APD Chief Knee announces plans to fix the city's police response time problems and reduce traffic fatalities. But will simply moving cops around work?
Response times are down because of efficiency restructuring within the call-taking and dispatching operations, as well as greater flexibility for staffing given to each of the city's command areas, Knee said. Furthermore, the success of the new downtown area command has been "key" in providing a model for reducing response times. In September, APD carved out the new command (centered on the downtown business and entertainment districts), which shrank the central west command and the overall ground area officers routinely cover. The department plans to carve at least two more new area commands out of existing sectors in the north and southwest areas of the city, which "creates flexibility in staffing and how we solve problems," Knee said. APD spokesman Paul Flaningan says new commands could be up and running within a year.
But while response times have lowered citywide -- with the downtown and central east commands boasting the quickest times, both under seven minutes -- they remain near the nine-minute mark in the city's northwest sector, and just over eight minutes in both the southwest and central west. Those three sectors are the city's largest, according to department figures.
And ironically, while more officers seem able to get to more calls more quickly, Knee lamented the rising numbers of deadly accidents on Austin's roadways -- which over Memorial Day weekend left four Austinites dead. Fifteen of this year's 31 traffic fatalities (48%) involved alcohol, leading APD to plan a beef-up in traffic enforcement and especially DWI enforcement, Knee said. He did not mince words, calling the alcohol-related fatalities "horrible murders" on Austin's roadways.

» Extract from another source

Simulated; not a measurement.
{"formula": "Zn2Fe7O12", "space_group": "I4_1/amd", "property": "band gap and magnetic moments under pressure", "method": {"name": "r²SCAN+U (U = 2.5 eV on Fe), from cells of slightly less and more volume with the shape and atoms relaxed, at 0 K", "program": "dft", "known_error": "In our tests of r²SCAN on nine mostly stiff crystals without moments, the gap's dE/d ln V was on average 1.0 eV from the measured one and its dE/dP 7 meV per GPa, though a soft crystal's error per GPa can be many times that, and those tests say nothing of a magnet's slopes."}, "notes": ["The remaining notes are on the crystal's structure and ground state.", "In our tests on oxides, the gap in r²SCAN with a U missed measured ones by 0.5 eV on average, and was about as often too wide as too narrow.", "r²SCAN+U can choose the wrong magnetic order, or give one to a crystal that really has none."], "values": {"gap_slope_with_pressure_meV_per_GPa": -20.9, "gap_slope_with_log_volume_eV": 3.81, "least_direct_gap_slope_with_log_volume_eV": 2.0, "log_moment_slope_with_log_volume": 0.06, "hydrostatic_bulk_modulus_GPa": 183}, "structure": {"origin_choice": 2, "cell": {"a": 5.968, "c": 25.561}, "sites": [["Zn", "8e", 0, 0.25, 0.2082], ["Fe", "4a", 0, 0.75, 0.125], ["Fe", "8c", 0, 0, 0], ["Fe", "16h", 0, 0.0003, 0.333], ["O", "16h", 0, 0.0184, 0.4129], ["O", "16h", 0, 0.0183, 0.7467], ["O", "16h", 0, 0.0199, 0.079]], "relaxed_in": "r²SCAN+U (U = 2.5 eV on Fe)", "starting_structure": "a calculated one from the Materials Project"}, "ground_state": {"method": "r²SCAN+U", "program": "dft", "energy_above_hull_meV_per_atom": 6, "band_gap_eV": 0.26, "magnetic_order": "ferrimagnetic"}, "notes_on_the_results": {"notes": ["With 1% less and more volume (steps of 0.01 in ln V), and the shape and atoms relaxed, in the same magnetic order, the pressure changes by +1.87 and −1.79 GPa, which is a bulk modulus of 183 GPa. Each 1% of volume changes a by 0.35% and c by 0.30%.", "The r²SCAN+U gap changes by −38 meV when squeezed and by +38 meV when stretched, so dE/d ln V is 3.81 eV and dE/dP is −20.9 meV per GPa.", "The least direct gap changes by −21 meV when squeezed and by +19 meV when stretched, so its dE/d ln V is 2.00 eV and its dE/dP is −10.9 meV per GPa.", "The integral of the spin density's size, which is 1.59 μB per atom, changes by −0.06% when squeezed and by +0.06% when stretched, so d ln m/d ln V is 0.06. The net moment doesn't change."]}, "run_times": {"this_property": ["r²SCAN+U relaxation in a fixed cell, 5 runs (42 atoms, 100 k-points, spin-polarised): from 29 s (1 step) to 84 s (3 steps) on 16 vCPUs (Intel Xeon), summing to 4.6 min.", "r²SCAN+U single point with band energies, 3 runs (42 atoms, 100 k-points, bands at 49 k-points, spin-polarised): 42 to 66 s each on 16 vCPUs (Intel Xeon), summing to 2.8 min.", "Together these used 2.0 vCPU-hours."]}}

Officers will target businesses that sell alcohol to minors or that serve already intoxicated patrons -- a strategy that Knee said could have more overall impact than just ticketing and arresting individuals. "The issue is not arresting people, it's changing behavior," he said. The department will likely challenge more liquor license renewals through the Texas Alcoholic Beverage Commission, and will run more serving-to-minor sting operations. Officers are currently looking at several businesses -- mostly centered on the East Sixth Street area -- associated with a high rate of "calls for service," including the two Texaco stations in the 700 and 900 blocks of I-35 and the Chevron station in the 600 block. The stations have registered nearly 200 calls for service apiece since January, and each sold alcohol to a minor during recent sting operations. "These are poorly run businesses," Knee said. "We will be contacting the owners."
One strategy has already proven successful. Across the highway at the Mobil station at East Seventh and I-35, Knee said, station owners have tightened up their business practices and have dramatically reduced the number of calls made to the police. "It's preventative enforcement," said the chief. Still, preventative enforcement Knee-style will mean some staff restructuring and reorganizing -- for instance, moving officers off of some school zone duties (odd, since summer school begins next week) and assigning available officers overtime to assist in "DWI pursuits."
Will all this juggling make less officers available to answer other calls for service, in effect causing response times to increase again? According to Austin Police Association President Mike Sheffield, juggling resources will only do so much. "We need the additional staffing now, and I don't know why we just don't say that," he said. "All we're doing is acting like the little Dutch boy, plugging holes with our fingers every time they appear. Eventually we're going to run out of fingers."